Grafana Cloud

Troubleshooting

If you have arrived here via an annotation in your SLO dashboard, this is because the SLI calculation is being clamped to no greater than 100%. SLI calculations > 100% can happen due to the reasons described below. If you want to hide these annotations, you can do so by toggling the Show SLO Annotations button.

Some common SLO source query patterns can result in SLI calculation issues, such as SLIs above 100%, “no data”, or other SLI inconsistencies.

The following sections describe common SLI calculation issues and how to resolve or remediate them.

Source query returns above 100%

SLO source queries should generate values within the range of 0-1.

Redefine the source query if it produces values outside of the range of 0-1.

Refer to SLI examples for more information about correctly configuring SLI queries.

Source query compares different metrics

Ratio queries that use different metrics in the numerator and the denominator can experience synchronization issues when the numerator and denominator are incremented at different intervals.

For example, this query uses the http_success_total metric in the numerator and the http_requests_total metric in the denominator, which is susceptible to reporting > 100% when the metrics are ingested at different times.

rate(http_success_total) / rate(http_requests_total)

Use a single metric with series identified by labels to avoid synchronization issues if possible. The metrics ingester synchronizes series belonging to the same metric within a single scrape endpoint during ingestion.

rate(http_requests_total{status="200"}) / rate(http_requests_total).

Note

The metrics ingester also synchronizes data types that natively generate multiple metrics, such as histograms. For example the Prometheus client library synchronizes these metrics:

  • http_request_duration_seconds_bucket
  • http_request_duration_seconds_count
  • http_request_duration_seconds_sum

Series aggregated by Adaptive Telemetry

Adaptive Telemetry can cause significant impacts on recording rule values, which can lead to unexpected irregularities in recorded SLI data.

Exclude metrics used in SLI queries from Adaptive Telemetry aggregation.

Series created by recording rules

The ruler executes recording rules with varying latency. SLI series may be inaccurate or report over 100% when the numerator and denominator of the ratio query come from different recording rules. The ruler can cause synchronization issues when it evaluates and writes series in the numerator and denominator at different latencies or intervals.

Query the source series instead of the recorded series if possible to generate accurate SLI calculations.

Sampled series

Downsampled series can have inconsistent SLI values when the success and total series are not evenly sampled by the metrics ingester. For example if more success events are sampled than total events, then the SLI can measure over 100%. One common scenario where this happens is when using series derived from sampled traces.

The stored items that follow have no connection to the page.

ordered W0.25Mo0.75 in C2/m (ordered R-3m structure) was studied in EAM (force field), where its relative energy vs. P2/m ordering equals 0.382 meV per atom.
Within PBE, BaTaO3 in P63/mmc is found to have an average volume per atom of 14.9 Å^3/atom.
Within r2SCAN, Sr2HfSnO6 in P4/mmm (at a pressure of 5 GPa) is found to have an effective mass of electrons of 0.34 m₀.
Within HSE06@PBE, spinel MgRh2O4 in Fd-3m is found to have a calculated minimum direct energy gap of 2.932 eV.
LiPtIn2 in Fm-3m was studied in PBEsol, where its average volume per atom equals 17.3 Å^3/atom.
Within PBEsol, TaWMo in Fmm2 (ε_biax = +1.6% in the (001) plane, all other strains zero) is found to have a density of states within about 0.2 eV of the Fermi energy of 0.482 states/eV per atom and an average Fermi velocity of 7.496 10⁵ m/s.
Within LDA, antifluorite Mg2Ge in Fm-3m is found to have a Hill shear modulus of 47.45 GPa, a Young's modulus (Voigt–Reuss–Hill average) of 111.2 GPa, an elastic constant C11 of 119.8 GPa, an elastic constant C12 of 24.66 GPa, an elastic constant C44 of 47.35 GPa and a polycrystalline Poisson's ratio ν (Hill average) of 0.171. As measured, it has a shear modulus of 46.8 GPa (Voigt average from measured stiffnesses), a C11 of 117.9 GPa (sound velocities), a C12 of 23 GPa and a C44 of 46.5 GPa (sound velocities).
A two-dimensional structure of BiTaO2Se2 was studied in LDA, where its calculated electronic band gap equals 0.00 eV.
Within AM05, ordered Hf0.5Zr0.5N in P-6m2 (uniaxial strain ∥ [1-100]: -0.5%) (remark: doubtful) is found to have an average Fermi velocity of 4.676 10⁵ m/s.
BaZrSe3 in Pnma was studied in PET-OMAD-S (machine-learned potential), where its Hill shear modulus equals 25.99 GPa, its Young's modulus (Voigt–Reuss–Hill average) equals 65.72 GPa, its polycrystalline Poisson's ratio ν (Hill average) equals 0.264, its longitudinal acoustic velocity (polycrystalline average) equals 3.736 km s⁻¹, its shear sound speed (polycrystalline) equals 2.114 km s⁻¹ and its θ_D from elastic constants equals 234.5 K.
Within PBE, ScBiAl2O6 in R3 is found to have an average volume per atom of 11.3 Å^3/atom.
Within MACE-MPA-0+D3(BJ) (machine-learned potential), AgCuAl2Se4 in I-4 is found to have an elastic constant C44 of 24.77 GPa, a polycrystalline Poisson's ratio ν (Hill average) of 0.370, a longitudinal acoustic velocity (polycrystalline average) of 4.255 km s⁻¹, a shear sound speed (polycrystalline) of 1.931 km s⁻¹ and a θ_D from elastic constants of 228.4 K.
MgSc2V2Cd in Cmmm (+0.8% biaxial strain in the (001) plane) was studied in LAK, where its density of states within about 0.2 eV of the Fermi energy equals 0.492 states/eV per atom.
Within SevenNet-0 (machine-learned potential), D022 NbAl3 in I4/mmm (uniaxial strain ∥ [001]: +3.6%) (remark: without LO-TO splitting) is found to have a maximum zone-center phonon frequency (no LO-TO splitting) of 327 1/cm.
PtH in Fm-3m was studied in AM05, where its average volume per atom equals 8.9 Å^3/atom.
ordered Ge0.25Si0.75 in P3m1 (biaxially strained by -1% in the (10-10) plane) was studied in LDA, where its average volume per atom equals 19.7 Å^3/atom.
Within PBE, Ta2O5 in Pmmn (biaxially strained by -0.5% in the (001) plane) is found to have an average volume per atom of 14.1 Å^3/atom. In experiments on unstrained Ta2O5 (Pmmm), the volume is 12.73 Å³/atom (diffraction).
Within LDA, ordered Ge0.8125Si0.1875 in P3m1 (remark: doubtful: it includes the strain energy of another functional's geometry) is found to have a formation enthalpy of 0.02 eV atom⁻¹.
Sn2GeSiO8 in Cmmm (biaxially strained by +1.5% in the (001) plane) was studied in MACE-MPA-0 (machine-learned potential), where its strain energy per atom equals 4.747 meV per atom and its average in-plane normal stress (+ tensile, − compressive) equals 4.622 GPa.
Within SevenNet-0 (machine-learned potential), SbFeSe3 in R3 (uniaxial strain ∥ [11-20]: -1.6%) is found to have an average volume per atom of 21.1 Å^3/atom.
Ca2AgSn in Amm2 (biaxially strained by +1.2% in the (100) plane) was studied in PBEsol, where its strain energy per atom equals 1.331 meV per atom and its average in-plane normal stress (+ tensile, − compressive) equals 0.820 GPa.
Within PBE, InGa5PAs5 in Cm (biaxially strained by -1.5% in the (010) plane) is found to have an average volume per atom of 23.6 Å^3/atom.
Within SCAN, ordered Ta0.5Nb0.5N in P4/mmm (remark: doubtful) is found to have a density of states within about 0.2 eV of the Fermi energy of 0.427 states/eV per atom.
BiSb7Te12 in R3m (+2% biaxial strain in the (0001) plane, other dimensions held) was studied in PBE+D3(BJ), where its calculated electronic band gap equals 0.00 eV.
Within LDA, SrCaPb2Se6 in I-42m (remark: doubtful) is found to have a density of states within about 0.2 eV of the Fermi energy of 0.132 states/eV per atom.
AlNb3 in Fm-3m was studied in PBEsol (remark: without LO-TO splitting), where its maximum zone-center phonon frequency (no LO-TO splitting) equals 307 1/cm.
Within PBEsol, TiSi5C6 in P3m1 is found to have a hole conductivity effective mass (directional harmonic mean) of 0.794 m₀.
Within WC, a sheet of Mn4Se3Te (-0.75% uniaxial strain along a shortest lattice vector) is found to have a net spin moment of 0.69 μ_B/atom.
Ag5InSn2 in Pmm2 (at 1 GPa) was studied in PBE, where its density of states within about 0.2 eV of the Fermi energy equals 0.286 states/eV per atom.
Within PBEsol, LiO in P42/mmc is found to have an average volume per atom of 10.4 Å^3/atom. When LiO (P63/mmc) is measured, the volume is 8.37 Å³/atom (diffraction).
CsCl-type CsAu in Pm-3m was studied in r2SCAN, where its calculated minimum direct energy gap equals 1.876 eV.
Nb8CN7 in C2/m was studied in LDA (VWN), where its density of states within about 0.4 eV of the Fermi energy equals 0.282 states/eV per atom.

DFT results

Gd-doped polar orthorhombic ZrO<sub>2</sub> (Pca2₁) with Gd on 6.25% of cation sites and charge-compensating vacancies on 1.56% of O sites, unstressed, one Zr<sub>30</sub>Gd<sub>2</sub>O<sub>63</sub> special quasi-random structure, single-domain, long axis labelled 1, positive 3 along the polarization relative to the fluorite parent phase by DFT (r2SCAN) (remark: not checked against measurements) -> piezoelectric constant d33 -1.1 pm/V, piezoelectric constant d31 -1.4 pm/V, piezoelectric constant d32 -3.5 pm/V, piezoelectric constant d15 -1.2 pm/V, piezoelectric constant d24 11.3 pm/V, piezoelectric constant d33,f of a clamped film (along c) -2.70 pm/V
AlH(CH<sub>3</sub>)<sub>2</sub>I* + TaI<sub>4</sub>* → Al(CH<sub>3</sub>)<sub>2</sub>I* + TaHI<sub>4</sub>* step on the (110) surface of Al<sub>3</sub>Ta with Al termination by harmonic transition-state theory on r2SCAN+rVV10//rev-vdW-DF2 (remark: the same calculation in rev-vdW-DF2 missed its lab check on barriers; close to its periodic image, so may depend on the cell's size; only an estimate, as no saddle converged; further bonds break past the saddle) -> log10 of the forward rate constant in s⁻¹ (200 °C, per site at unit coverages) -1.1, log10 of the forward rate constant in s⁻¹ (300 °C, per site at unit coverages) 1.4, log10 of the forward rate constant in s⁻¹ (400 °C, per site at unit coverages) 3.1, log10 of the backward rate constant in s⁻¹ (300 °C, per site at unit coverages) -0.5
gaseous mmp, name: 1-methoxy-2-methyl-2-propoxyl radical by ωB97X-D3(BJ) -> least positive Hirshfeld charge on one CH3 group 0.01 e, most positive Hirshfeld charge on one CH3 group 0.11 e, least positive Hirshfeld charge on one O atom -0.17 e, most positive Hirshfeld charge on one O atom -0.15 e, Hirshfeld charge on the CH2 group 0.11 e, Hirshfeld charge on the C atom that bears no H 0.04 e
amorphous InGaZnO<sub>4</sub> with a low mass density of 5.24 g cm⁻³, metal with a share of the trapped electrons at interstitial H (charge -1; with two electrons trapped on metals) by r2SCAN ΔSCF (remark: not checked against measurements; a learned potential made the glass; some sites may ionize in a larger cell; some sites aren't minima in HSE06; most sites include a lasting rearrangement of the glass; most sites are probably less stable than at charge +1) -> scatter (1σ) of the core-level In 3d binding-energy shift (over 35 sites where that is In) 0.39 eV
amorphous SiO2 between TiN(001) electrodes with 1.7 more O per nm², Si atom (bonded to 3 O at 1.59 to 1.74 Å and 1 Si at 2.36 Å; 1.4 Å from the defect's centre; 2.9 Å into the amorphous SiO2 from the electrode's outer plane) at an O vacancy (3.8 Å into the amorphous SiO2 from the electrode's outer plane) in a stack by PBEsol ΔSCF on r2SCAN geometries (remark: atoms' shifts narrowly missed their lab check; one small model of the interface; the shift's zero is unsure by a few tenths of an eV; the frozen core made Si's shifts 12% too large in test molecules) -> core-level Si 2p binding-energy shift (relative to the mean line 3 to 5.5 Å from the metal in the amorphous SiO2 without the defect) -1.18 eV, initial-state part of the Si 2p shift (relative to the mean line 3 to 5.5 Å from the metal in the amorphous SiO2 without the defect) -0.46 eV, final-state (screening) part of the Si 2p shift (relative to the mean line 3 to 5.5 Å from the metal in the amorphous SiO2 without the defect) -0.72 eV
diamond cubic silicon (Fd-3m), Hf interstitial (Hf<sub>i</sub>), most favourable atomic arrangement for each defect charge by DD-r2SCAN (remark: the spin is unsure) -> relaxation volume (charge +2, Fermi level at the valence band top) 16.3 Å³, relaxation volume (charge +2, Fermi level at the conduction band bottom) 10.8 Å³, slope of the formation energy with tensile biaxial strain in the (001) plane (charge +2, Fermi level at the valence band top) -127 meV/%, slope of the formation energy with tensile strain under uniaxial stress along [110] (charge +2, Fermi level at the valence band top, minimum over orientations) -66 meV/%, slope of the formation energy with tensile strain under uniaxial stress along [110] (charge +2, Fermi level at the valence band top, maximum over orientations) -53 meV/%
amorphous In-Ga-Zn oxide (In:Ga:Zn = 1:1:2), In atom (bonded to 5 O at 2.07 to 2.24 Å), defect-free, quenched sample 3 by LAK on r2SCAN geometries (remark: such values missed their lab check, which had only other elements; a learned potential made the glass) -> quadrupole coupling C_Q of ¹¹⁵In -215 MHz
gaseous TeH(NEt2) by PBE0-D3(BJ) -> Te-H distance (centre to ligand) 1.678 Å, Te-N distance (centre to ligand) 2.016 Å, intrinsic atomic orbital charge on the central Te 0.31 e, Bader charge on the central Te 0.66 e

Calculated properties

Calculations on CuAu-I-type Ga2AsSb (+3% biaxial strain in the (001) plane) with PET-OMat-S (machine-learned potential) yield an average volume per atom of 27.7 Å3/atom.

Calculations on In2GaP2Sb [I4mm] with PET-OMat-S (machine-learned potential) yield a formation energy per atom of 0.13 eV per atom.

With DFT (PBEsol), we obtain for HfSiO4 [P-6m2] (-3% biaxial strain in the (0001) plane) a calculated direct band gap of 4.694 eV.

Calculations on CsRbCl8 [Pc] with AM05 (remark: doubtful) yield a mh* (harmonic average over directions) of 4.667 m₀.

With DFT (PBEsol), we obtain for InGaAl2O6 [Cm] a formation energy per atom of -2.41 eV per atom.

With LAK, we obtain for high-pressure clinoenstatite (MgSiO3) [C2/c] (remark: doubtful: it includes the strain energy of another functional's geometry) a formation energy per atom of -3.11 eV per atom. In experiments on MgSiO3 (I), the formation enthalpy is -1548.9 kJ/mol (298.15 K, HF solution calorimetry).

Calculations on ZrCuPb [P63/mmc] with DFT (PBE) (remark: doubtful) yield a D(E) averaged from about 0.2 eV below to about 0.2 eV above EF of 0.350 states/eV per atom.

Calculations on KScBr4 [Cmmm] with DFT (PBE) yield a calculated energy band gap of 2.40 eV.

Calculations on Zn4S3Se [R-3m] (at 1.5 GPa) with PET-OMAD-S (machine-learned potential) yield an average volume per atom of 16.1 Å3/atom.

Calculations on Mo2SiN [P4/mmm] with DFT (PBE) yield a volumetric mass density of 7.441 g/cm^3, an average nearest-neighbour interatomic distance of 2.349 Å, a unit cell dimension a of 3.322 Å, a cell parameter along the c axis of 4.730 Å and a mean Mo-site bond distance (CN = 6) of 2.355 Å.

With DFT (r2SCAN), we obtain for In2GaP3 [P3m1] a bulk modulus K of 73 GPa.

Calculations on KSbO3 [Fd-3m] with PW91 (remark: doubtful: it includes the strain energy of another functional's geometry) yield a ΔE (vs. R-3 phase) of 40.31 meV atom⁻¹.

With DFT (PBE), we obtain for YHf2Zr [P-6m2] (at 1.5 GPa) a D(E) averaged from about 0.2 eV below to about 0.2 eV above EF of 0.896 states/eV per atom and an avg. Fermi velocity vF of 2.714 10⁵ m/s.

Calculations on Si4GeC2Sn [Pm] (+4.5% biaxial strain in the (100) plane) with SevenNet-0 (machine-learned potential) yield a strain energy Es of 26.76 meV atom⁻¹ and an average in-plane normal stress (+ tensile, − compressive) of 5.541 GPa.

With WC, we obtain for SiSn [P3m1] a formation energy per atom of 0.12 eV per atom.

With PET-OMat-S (machine-learned potential), we obtain for ZnGeN2 [R3m] a second-order elastic constant C44 of 68.91 GPa.

Calculations on Si2GeSn [Cm] (+1.8% shear strain between [010] and [100]) with DFT (PBEsol) yield a D(E) averaged from about 0.4 eV below to about 0.4 eV above EF of 0.123 states/eV per atom, a strain energy Es of 0.784 meV atom⁻¹ and a σ_shear of 0.592 GPa.

With DFT (PBEsol), we obtain for FeCoB2 [I-4m2] a formation energy per atom of -0.45 eV per atom.

With PBE0, we obtain for ZnO [F-43m] a calculated direct band gap of 2.997 eV. As measured, it has a band gap of 3.27 eV (zinc blende).

With PBE+D3(BJ), we obtain for BiF5 [I4/m] (remark: without LO-TO splitting) a highest Γ-point phonon frequency of 559 cm-1. In experiments on BiF5 (I4/m), the highest zone-centre phonon is 618 cm⁻¹ (powder, 293 K, infrared spectroscopy).

Calculations on Co2Ni2SiGe3 [Pm] with DFT (PBEsol) yield a shortest Ni–neighbor distance in the first coordination shell of 2.282 Å and a largest Ni–ligand distance in the first coordination shell of 2.804 Å.

With SevenNet-0 (machine-learned potential), we obtain for Sr2SnNbO6 [P4/mmm] an average volume per atom of 14.0 Å3/atom.

Calculations on RbOs2O6 beta-pyrochlore with DFT (PBE) yield an average volume per atom of 14.7 Å3/atom. In the lab, RbOs2O6 (Fd-3m) shows a volume of 14.34 Å³/atom (2 K, diffraction).

Calculations on Ni2GaBi [Pmc21] (+2.4% uniaxial strain along [001], other dimensions held) with DFT (LDA) yield a D(E) averaged from about 0.2 eV below to about 0.2 eV above EF of 0.372 states/eV per atom, a strain energy Es of 3.870 meV atom⁻¹ and a σ (uniaxial, tension positive) of 3.168 GPa.

Calculations on a freestanding sheet of ZrSn2S6 (on the lattice of TiSn2S6) with DFT (PBEsol) yield a conduction band minimum below the vacuum level of 5.57 eV.

Calculations on Ti2SiGeN4O2 [P1] (+1% biaxial strain in the (001) plane, other dimensions held) with DFT (PBE) yield a mh* (harmonic average over directions) of 1.747 m₀.

With SevenNet-l3i5 (machine-learned potential), we obtain for PtCu4 [Immm] an average volume per atom of 12.6 Å3/atom.

Calculations on La2Co3Cu3 [Pmmm] (+1.2% biaxial strain in the (001) plane) with DFT (LDA) (remark: doubtful) yield a D(E) averaged from about 0.2 eV below to about 0.2 eV above EF of 0.654 states/eV per atom and an average in-plane normal stress (+ tensile, − compressive) of 1.645 GPa.

Calculations on MgHgSeTe [P3m1] with MACE-MPA-0 (machine-learned potential) yield an average volume per atom of 32.7 Å3/atom.

Calculations on Sn3Ge3N8 [R3] (-2.4% biaxial strain in the (0001) plane) with GLLB-SC yield a calculated energy band gap of 2.07 eV.

Calculations on MnNiSSe [Pmc21] (-1% uniaxial strain along [100]) with DFT (PBEsol) yield a unit cell dimension a of 3.687 Å, a b of 5.625 Å, a cell parameter along the c axis of 6.545 Å, a volumetric mass density of 5.497 g/cm^3, an average nearest-neighbour interatomic distance of 2.207 Å and a shortest Se–neighbor distance in the first coordination shell of 2.347 Å.

With CHGNet 0.3.0 (machine-learned potential), we obtain for chalcopyrite ZnGeP2 a second-order elastic constant C44 of 9.08 GPa, a Poisson's ratio (Voigt–Reuss–Hill average) of 0.426, a longitudinal wave velocity of the polycrystalline aggregate of 4.161 km s⁻¹, a transverse sound velocity vt of the polycrystalline aggregate of 1.495 km s⁻¹ and a θD from the mean sound velocity of 184.3 K. Measurements on ZnGeP2 (I-42d) find a Debye temperature of 428 K (low-temperature limit, T to 0 K).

Avoid using sampled series in the SLO query if possible.

Newly initialized counter series

Counter series that transition from being absent to being present cause discrepancies in the SLI calculation when the series’ initial value is not zero. The rate function requires two data points. The increase recorded by the initial transition from the series being absent to present is lost when the initial value is not zero. This causes the SLI metric to be incorrect.

This source of error is exacerbated by many short lived series being included in the SLO. Ensure counter series used by the SLO query are initialized with a 0 value or avoid the inclusion of short lived series in the SLO query if possible. It may not be practical to initialize each labeled series to zero, such as series identified with HTTP status codes, but initializing the most common value from each “success” and “total” class may be enough:

  • status=200
  • status=500

Late-arriving series

Series samples might not arrive and become queryable until well after the timestamps in the samples themselves when network issues or problems in the collection environment introduce latency to the ingestion pipeline. The SLO creation wizard configures SLO queries with a metrics offset to handle this scenario. However, metrics written outside of the offset can cause synchronization issues. For example, synchronization issues can occur if Mimir ingests metrics from more than two minutes ago when the SLO query is configured to use offset 2m.

In certain situations such as SLOs based on late-arriving Amazon CloudWatch metrics, you may need to configure a greater offset. The advanced SLO type parses a user-provided offset and add two minutes to it. If you wanted to achieve a five-minute offset, you could use the advanced query below. Verify the resulting offset in the recording rules by clicking “View Alerts” on the Manage SLOs page and viewing the recording rules.

sum (rate(request_total{status="success"}[$__rate_interval] offset 3m)) / sum (rate(request_total[$__rate_interval] offset 3m))

Note: It’s important to track metrics for ingestion latency when using a self-managed data source, because metrics ingestion latency can increase the number of late arriving metrics and impact SLO evaluation.

Out-of-order series

Mimir has an out_of_order_time_window feature that can cause synchronization issues for SLO recording rules. Refer to Recording rules for ingesting out-of-order samples for information about out_of_order_time_window configuration.

Set the SLO offset equal to or greater than the out_of_order_time_window when this feature is enabled.

Data source issues

Misconfigured data source permissions can cause SLO calculation errors or no data metrics. Troubleshoot SLO data source permission issues:

  1. Verify that the Cloud Access Policy has the correct permissions.
  2. Verify that RBAC is configured appropriately.